Top of Text segment

Writing a review of stand-up comedian Amy Schumer for a family newspaper is kind of like watching an R-rated movie on network television.

Much of the show can’t be mentioned in this column, and the jokes I can refer to must be heavily edited. Those who didn’t make it to two well-attended shows at Cross Insurance Arena in Portland on Saturday are left to imagine the raunchy jokes she told.

Rest assured, she was (expletive) funny.

Schumer performed at 7:30 and 10:30 p.m., and we were at the later show, where she told jokes for an hour after two warm-up acts. The comedian was criticized on Twitter for performing for only 40-45 minutes in the first show, but she explained in a later tweet that she needed time to get ready for her second show. The second show was added after the first one sold out.

But if that’s the case, the organizers should have planned for more than three hours between shows.

As Schumer should know, inequality is a problem in America and more is always better than less.

In any event, Schumer got the crowd rolling immediately by making fun of Maine, referring to an amateurish-looking sign welcoming her to Portland.

The sign on the projection screen displayed aqua-blue letters in a 1980s font that said “Portland Maine welcomes Amy Schumer” positioned on top of a washed-out photo of the Portland skyline.

“That looks like the opening scene for a snuff film,” she said.

Pointing to the velvety-blue, shimmering curtain behind her, Schumer laughed and said: “That’s just what I wanted. How did you know?”

Later in the show, Schumer tried to get a camera to pan to someone in the audience she was teasing. Our fine arena apparently did not have that capability, at least for Schumer’s show.

“Just be happy you have one webcam, (expletive),” Schumer said.

And regarding Maine’s remoteness, she joked, “I’m not sure I really understand where I am.”

We get it, we’re off the beaten path and behind the times here in Maine, but at least we have our lobster.

Schumer, referring to her weight gain since the film she starred in this summer, “Trainwreck,” came out, explained that she likes to eat the local food wherever she’s performing, mentioning hot dogs, pizza, cheese-steak sandwiches and other favorites. So when she asked the crowd what the local food is in Portland, the audience shouted, “Lobster!”

Schumer then preened, and did her best “wealthy New Englander” accent.

“Lobstah, what a rich, white thing to say, you (expletive),” she said.

Schumer seemed to get that her time selling out two big shows in Portland is limited. Her star power, such as it is, could fade quickly.

“I have, like, two more months of being famous,” Schumer said.

But for now, Schumer is a hot ticket, not only for being hilarious, but for her social commentary. Schumer’s skits on her “Inside Amy Schumer” show on Comedy Central sometimes make a larger point, such as America’s focus on superficial looks and the easy access to guns in our society.

Bottom of Text segment

● **Task goal**:
Decide whether each statement below agrees with the review of Amy Schumer's show. Answer yes or no for each, and quote the words of the review that decide it.
(a) The second show was added after the first one sold out.
(b) The arena's camera could pan to the audience member Schumer was teasing.
(c) When Schumer asked about the local food, the audience shouted "Pizza!"

Top of Entries shown

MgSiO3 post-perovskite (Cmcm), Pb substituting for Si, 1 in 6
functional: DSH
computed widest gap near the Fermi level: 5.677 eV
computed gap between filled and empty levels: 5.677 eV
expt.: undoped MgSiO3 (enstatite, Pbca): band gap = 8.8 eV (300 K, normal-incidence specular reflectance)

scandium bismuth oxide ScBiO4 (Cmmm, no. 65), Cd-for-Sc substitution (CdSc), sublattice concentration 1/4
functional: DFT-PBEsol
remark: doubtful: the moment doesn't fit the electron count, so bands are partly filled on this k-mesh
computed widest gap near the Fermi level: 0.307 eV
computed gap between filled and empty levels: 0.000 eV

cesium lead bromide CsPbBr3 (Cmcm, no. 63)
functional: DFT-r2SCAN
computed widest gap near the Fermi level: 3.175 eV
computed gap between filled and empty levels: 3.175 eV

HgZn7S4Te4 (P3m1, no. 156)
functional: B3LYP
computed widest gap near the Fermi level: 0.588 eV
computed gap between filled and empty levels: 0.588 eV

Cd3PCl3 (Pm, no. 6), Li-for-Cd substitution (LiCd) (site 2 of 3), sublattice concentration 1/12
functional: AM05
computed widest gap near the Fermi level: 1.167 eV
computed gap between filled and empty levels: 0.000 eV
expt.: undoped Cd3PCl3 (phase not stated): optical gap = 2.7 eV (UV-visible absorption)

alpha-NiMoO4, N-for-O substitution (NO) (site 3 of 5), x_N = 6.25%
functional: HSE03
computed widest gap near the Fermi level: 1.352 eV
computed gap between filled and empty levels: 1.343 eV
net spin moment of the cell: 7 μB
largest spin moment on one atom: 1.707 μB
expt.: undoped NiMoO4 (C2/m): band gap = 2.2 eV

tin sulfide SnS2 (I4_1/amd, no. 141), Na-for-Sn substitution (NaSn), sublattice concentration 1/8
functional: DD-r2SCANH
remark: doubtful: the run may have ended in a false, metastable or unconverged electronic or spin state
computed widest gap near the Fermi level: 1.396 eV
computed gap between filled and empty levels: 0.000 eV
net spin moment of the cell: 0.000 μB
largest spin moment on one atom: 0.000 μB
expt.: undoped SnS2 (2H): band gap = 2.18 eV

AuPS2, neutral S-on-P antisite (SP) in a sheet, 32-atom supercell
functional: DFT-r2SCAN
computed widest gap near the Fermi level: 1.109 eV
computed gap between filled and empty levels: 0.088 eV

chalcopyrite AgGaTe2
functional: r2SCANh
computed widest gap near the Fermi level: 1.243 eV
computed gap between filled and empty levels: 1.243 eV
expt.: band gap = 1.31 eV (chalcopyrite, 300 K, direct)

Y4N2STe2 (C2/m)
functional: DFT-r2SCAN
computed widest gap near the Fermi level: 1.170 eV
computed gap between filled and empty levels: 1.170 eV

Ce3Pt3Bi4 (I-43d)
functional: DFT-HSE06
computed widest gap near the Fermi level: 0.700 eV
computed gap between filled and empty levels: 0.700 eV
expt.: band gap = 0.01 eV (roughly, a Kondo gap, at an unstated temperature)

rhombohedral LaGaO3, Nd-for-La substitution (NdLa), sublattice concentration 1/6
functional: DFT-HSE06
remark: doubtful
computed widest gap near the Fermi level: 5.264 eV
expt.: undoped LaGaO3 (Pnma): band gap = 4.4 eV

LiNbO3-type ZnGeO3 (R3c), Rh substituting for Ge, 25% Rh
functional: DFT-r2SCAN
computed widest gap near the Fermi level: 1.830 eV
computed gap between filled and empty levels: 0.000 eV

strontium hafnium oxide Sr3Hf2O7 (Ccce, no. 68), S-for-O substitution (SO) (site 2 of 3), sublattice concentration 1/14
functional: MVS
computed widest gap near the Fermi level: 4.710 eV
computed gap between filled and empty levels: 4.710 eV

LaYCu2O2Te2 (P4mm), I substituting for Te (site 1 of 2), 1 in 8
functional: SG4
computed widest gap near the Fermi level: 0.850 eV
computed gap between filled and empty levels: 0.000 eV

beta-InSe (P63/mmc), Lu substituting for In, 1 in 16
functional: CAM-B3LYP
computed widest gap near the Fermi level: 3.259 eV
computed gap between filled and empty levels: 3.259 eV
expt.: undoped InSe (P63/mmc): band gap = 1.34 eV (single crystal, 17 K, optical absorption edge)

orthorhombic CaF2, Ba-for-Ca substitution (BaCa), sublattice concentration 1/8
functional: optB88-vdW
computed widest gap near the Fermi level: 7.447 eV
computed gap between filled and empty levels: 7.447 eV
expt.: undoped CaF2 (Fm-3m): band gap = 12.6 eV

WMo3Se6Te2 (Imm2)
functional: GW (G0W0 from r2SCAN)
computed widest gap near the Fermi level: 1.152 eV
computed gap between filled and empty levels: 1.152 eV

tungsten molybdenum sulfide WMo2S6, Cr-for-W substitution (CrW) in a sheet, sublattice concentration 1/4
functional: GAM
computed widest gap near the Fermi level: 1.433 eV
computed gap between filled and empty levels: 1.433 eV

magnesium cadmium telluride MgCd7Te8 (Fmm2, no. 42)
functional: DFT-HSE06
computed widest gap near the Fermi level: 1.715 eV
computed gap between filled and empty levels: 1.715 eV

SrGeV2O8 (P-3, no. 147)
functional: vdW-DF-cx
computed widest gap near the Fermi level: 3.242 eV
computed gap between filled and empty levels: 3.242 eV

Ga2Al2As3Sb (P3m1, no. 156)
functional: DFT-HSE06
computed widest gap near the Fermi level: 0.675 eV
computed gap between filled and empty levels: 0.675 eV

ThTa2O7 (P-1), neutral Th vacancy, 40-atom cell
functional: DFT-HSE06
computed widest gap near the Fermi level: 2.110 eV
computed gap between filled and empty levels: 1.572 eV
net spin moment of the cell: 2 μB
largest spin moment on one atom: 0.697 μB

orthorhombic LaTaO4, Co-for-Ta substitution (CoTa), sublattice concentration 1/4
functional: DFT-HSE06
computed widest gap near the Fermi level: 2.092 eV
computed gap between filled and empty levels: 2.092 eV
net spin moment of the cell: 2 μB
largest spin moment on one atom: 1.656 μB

Bottom of Entries shown
Top of Entries shown

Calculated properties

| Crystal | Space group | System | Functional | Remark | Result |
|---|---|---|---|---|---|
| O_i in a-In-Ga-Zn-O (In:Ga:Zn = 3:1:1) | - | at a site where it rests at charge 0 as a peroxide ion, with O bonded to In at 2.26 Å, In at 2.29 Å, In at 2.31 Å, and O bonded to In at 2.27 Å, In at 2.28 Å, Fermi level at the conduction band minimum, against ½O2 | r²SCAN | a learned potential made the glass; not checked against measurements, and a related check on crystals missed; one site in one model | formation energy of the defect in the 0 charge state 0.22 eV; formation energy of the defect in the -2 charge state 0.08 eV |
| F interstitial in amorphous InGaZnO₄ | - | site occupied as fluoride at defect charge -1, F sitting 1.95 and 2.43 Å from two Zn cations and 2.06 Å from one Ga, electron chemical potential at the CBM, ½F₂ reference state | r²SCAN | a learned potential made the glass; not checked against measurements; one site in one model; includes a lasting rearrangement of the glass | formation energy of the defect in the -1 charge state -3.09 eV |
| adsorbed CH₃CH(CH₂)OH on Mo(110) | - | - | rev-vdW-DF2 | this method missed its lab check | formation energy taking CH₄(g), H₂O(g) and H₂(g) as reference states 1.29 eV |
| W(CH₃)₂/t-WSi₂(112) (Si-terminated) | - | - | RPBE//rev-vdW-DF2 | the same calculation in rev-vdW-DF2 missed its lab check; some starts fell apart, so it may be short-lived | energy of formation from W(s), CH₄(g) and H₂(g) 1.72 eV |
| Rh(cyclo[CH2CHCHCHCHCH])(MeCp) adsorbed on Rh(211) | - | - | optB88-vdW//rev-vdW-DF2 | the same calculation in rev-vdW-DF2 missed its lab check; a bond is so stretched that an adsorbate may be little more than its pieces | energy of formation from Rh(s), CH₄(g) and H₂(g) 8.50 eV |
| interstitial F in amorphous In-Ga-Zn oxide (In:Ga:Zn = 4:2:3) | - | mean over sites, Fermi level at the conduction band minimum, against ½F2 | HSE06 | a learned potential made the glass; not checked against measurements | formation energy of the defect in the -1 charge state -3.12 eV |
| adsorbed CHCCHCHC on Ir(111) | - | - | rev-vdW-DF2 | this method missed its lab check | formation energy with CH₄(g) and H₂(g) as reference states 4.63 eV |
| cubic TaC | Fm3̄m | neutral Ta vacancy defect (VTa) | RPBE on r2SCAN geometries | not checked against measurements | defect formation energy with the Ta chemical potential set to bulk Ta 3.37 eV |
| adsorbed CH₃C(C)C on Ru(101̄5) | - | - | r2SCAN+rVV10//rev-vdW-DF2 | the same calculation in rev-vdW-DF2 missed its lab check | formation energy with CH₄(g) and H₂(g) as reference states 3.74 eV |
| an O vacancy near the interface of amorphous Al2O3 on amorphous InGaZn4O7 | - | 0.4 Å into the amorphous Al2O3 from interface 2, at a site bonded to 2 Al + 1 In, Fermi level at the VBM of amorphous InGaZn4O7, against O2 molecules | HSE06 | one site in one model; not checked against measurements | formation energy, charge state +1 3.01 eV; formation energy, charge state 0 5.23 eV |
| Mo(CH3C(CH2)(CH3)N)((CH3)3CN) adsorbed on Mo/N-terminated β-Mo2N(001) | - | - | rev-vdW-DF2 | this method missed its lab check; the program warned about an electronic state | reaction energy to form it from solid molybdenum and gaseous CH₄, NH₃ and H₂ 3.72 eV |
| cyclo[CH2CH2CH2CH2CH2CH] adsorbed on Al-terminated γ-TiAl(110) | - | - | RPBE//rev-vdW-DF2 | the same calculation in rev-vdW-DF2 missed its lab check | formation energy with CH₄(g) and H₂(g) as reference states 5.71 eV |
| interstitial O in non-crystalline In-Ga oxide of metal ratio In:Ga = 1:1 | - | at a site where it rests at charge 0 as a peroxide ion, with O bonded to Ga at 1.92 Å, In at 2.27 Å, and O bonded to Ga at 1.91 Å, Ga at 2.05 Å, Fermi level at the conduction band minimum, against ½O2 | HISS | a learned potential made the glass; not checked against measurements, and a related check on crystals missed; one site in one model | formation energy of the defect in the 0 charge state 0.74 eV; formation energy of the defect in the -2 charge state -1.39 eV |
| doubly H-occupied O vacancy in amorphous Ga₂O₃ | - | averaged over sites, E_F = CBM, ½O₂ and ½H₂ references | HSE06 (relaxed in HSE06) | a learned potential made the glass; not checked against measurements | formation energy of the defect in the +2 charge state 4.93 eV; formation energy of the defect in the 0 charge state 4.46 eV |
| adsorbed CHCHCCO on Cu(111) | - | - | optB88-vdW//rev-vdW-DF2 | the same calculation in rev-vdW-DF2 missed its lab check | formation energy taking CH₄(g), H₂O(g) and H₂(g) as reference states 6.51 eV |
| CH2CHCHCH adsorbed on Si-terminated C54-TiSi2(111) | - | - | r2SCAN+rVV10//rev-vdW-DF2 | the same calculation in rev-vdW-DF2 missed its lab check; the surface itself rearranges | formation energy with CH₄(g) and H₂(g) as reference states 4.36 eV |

Bottom of Entries shown
Top of Entries shown

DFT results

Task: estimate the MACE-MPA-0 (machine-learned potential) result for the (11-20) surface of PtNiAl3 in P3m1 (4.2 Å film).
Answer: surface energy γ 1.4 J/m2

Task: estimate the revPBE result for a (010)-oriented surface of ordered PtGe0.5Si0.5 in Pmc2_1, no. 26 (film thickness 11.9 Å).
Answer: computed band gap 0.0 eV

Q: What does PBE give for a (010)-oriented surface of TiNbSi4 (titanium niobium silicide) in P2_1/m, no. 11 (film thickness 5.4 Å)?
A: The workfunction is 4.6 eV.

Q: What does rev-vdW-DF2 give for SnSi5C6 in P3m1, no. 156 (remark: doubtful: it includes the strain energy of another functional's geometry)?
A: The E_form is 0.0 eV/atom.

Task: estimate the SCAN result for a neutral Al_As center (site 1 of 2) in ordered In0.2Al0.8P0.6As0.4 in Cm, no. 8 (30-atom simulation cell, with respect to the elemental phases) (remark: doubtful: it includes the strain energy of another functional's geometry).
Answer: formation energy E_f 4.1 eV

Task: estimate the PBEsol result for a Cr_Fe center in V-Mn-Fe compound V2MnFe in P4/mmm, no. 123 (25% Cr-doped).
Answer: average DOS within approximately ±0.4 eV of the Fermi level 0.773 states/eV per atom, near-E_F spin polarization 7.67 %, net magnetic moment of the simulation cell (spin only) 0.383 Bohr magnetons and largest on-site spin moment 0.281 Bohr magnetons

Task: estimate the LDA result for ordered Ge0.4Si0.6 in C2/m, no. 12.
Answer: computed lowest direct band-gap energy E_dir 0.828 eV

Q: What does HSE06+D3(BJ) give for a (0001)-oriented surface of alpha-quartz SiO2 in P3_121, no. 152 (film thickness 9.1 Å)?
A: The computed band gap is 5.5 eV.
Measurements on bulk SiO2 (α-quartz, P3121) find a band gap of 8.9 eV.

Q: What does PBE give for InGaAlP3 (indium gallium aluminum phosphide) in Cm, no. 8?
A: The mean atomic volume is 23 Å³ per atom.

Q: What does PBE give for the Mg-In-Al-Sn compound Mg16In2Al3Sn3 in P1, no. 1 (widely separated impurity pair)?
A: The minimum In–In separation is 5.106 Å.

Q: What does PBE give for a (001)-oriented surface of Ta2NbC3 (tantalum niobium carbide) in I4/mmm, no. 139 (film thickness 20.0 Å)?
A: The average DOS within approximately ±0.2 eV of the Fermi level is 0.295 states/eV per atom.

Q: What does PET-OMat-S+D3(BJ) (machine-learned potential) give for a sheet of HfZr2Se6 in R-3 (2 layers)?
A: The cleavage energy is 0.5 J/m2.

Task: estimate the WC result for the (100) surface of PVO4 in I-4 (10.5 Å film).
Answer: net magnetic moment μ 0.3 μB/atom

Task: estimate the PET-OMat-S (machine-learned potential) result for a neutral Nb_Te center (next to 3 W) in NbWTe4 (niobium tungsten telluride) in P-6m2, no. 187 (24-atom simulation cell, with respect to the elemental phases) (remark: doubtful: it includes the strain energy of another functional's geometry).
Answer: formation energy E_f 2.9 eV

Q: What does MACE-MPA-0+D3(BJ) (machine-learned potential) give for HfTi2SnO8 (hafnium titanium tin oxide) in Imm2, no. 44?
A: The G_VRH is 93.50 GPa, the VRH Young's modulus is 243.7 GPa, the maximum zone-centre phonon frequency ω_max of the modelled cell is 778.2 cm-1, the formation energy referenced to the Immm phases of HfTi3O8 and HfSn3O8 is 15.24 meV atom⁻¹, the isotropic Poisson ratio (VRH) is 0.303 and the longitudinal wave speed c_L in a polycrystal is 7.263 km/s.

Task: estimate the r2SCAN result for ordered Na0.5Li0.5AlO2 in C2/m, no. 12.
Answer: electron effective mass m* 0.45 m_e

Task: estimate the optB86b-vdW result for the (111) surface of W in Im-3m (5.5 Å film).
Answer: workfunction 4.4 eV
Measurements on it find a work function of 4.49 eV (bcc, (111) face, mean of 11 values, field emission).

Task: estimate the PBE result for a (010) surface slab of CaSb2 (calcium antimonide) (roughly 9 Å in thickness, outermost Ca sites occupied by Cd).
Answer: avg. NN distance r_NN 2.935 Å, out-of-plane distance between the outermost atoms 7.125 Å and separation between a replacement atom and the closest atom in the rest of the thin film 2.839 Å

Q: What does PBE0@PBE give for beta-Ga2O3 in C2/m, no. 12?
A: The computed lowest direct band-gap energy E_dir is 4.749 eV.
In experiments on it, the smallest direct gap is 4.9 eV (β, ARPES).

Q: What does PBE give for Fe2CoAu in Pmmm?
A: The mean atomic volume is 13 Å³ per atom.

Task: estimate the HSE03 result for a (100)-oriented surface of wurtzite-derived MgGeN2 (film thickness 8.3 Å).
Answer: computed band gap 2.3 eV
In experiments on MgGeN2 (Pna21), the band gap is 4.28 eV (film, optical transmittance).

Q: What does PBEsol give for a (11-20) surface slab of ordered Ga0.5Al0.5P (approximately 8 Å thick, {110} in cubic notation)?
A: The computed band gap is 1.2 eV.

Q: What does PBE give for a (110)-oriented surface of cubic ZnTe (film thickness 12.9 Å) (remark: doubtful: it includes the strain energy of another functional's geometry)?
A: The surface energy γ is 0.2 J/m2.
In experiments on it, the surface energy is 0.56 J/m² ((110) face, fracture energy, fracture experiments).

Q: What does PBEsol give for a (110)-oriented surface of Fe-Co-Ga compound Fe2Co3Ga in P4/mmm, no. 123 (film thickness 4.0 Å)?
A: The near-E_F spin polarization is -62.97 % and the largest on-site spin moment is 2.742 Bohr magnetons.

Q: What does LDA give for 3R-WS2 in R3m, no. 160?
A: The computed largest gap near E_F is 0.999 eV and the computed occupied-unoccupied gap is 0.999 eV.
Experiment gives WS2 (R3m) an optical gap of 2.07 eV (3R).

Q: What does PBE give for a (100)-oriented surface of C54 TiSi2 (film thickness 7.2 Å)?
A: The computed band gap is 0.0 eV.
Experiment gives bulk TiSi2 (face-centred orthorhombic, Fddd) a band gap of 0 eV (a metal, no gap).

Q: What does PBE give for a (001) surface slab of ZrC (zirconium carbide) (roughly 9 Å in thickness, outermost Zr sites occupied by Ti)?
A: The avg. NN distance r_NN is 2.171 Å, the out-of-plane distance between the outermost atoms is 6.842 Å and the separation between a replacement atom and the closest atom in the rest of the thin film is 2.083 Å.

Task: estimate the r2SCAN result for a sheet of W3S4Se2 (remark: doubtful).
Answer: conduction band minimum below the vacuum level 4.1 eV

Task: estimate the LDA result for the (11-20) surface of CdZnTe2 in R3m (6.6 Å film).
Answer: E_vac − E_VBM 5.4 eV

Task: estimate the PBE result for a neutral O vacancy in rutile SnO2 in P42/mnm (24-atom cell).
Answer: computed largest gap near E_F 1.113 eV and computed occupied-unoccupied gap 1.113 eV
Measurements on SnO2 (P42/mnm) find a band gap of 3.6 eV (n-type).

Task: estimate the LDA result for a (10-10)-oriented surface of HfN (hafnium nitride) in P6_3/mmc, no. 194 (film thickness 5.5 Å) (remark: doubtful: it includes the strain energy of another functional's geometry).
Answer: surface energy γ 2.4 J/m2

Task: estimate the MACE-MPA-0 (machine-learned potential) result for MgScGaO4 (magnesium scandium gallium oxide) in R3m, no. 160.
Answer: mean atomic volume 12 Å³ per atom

Bottom of Entries shown

● **Task result**:
(a) Yes: "The second show was added after the first one sold out."
(b) No: "Our fine arena apparently did not have that capability"
(c) No: "the audience shouted, “Lobster!”"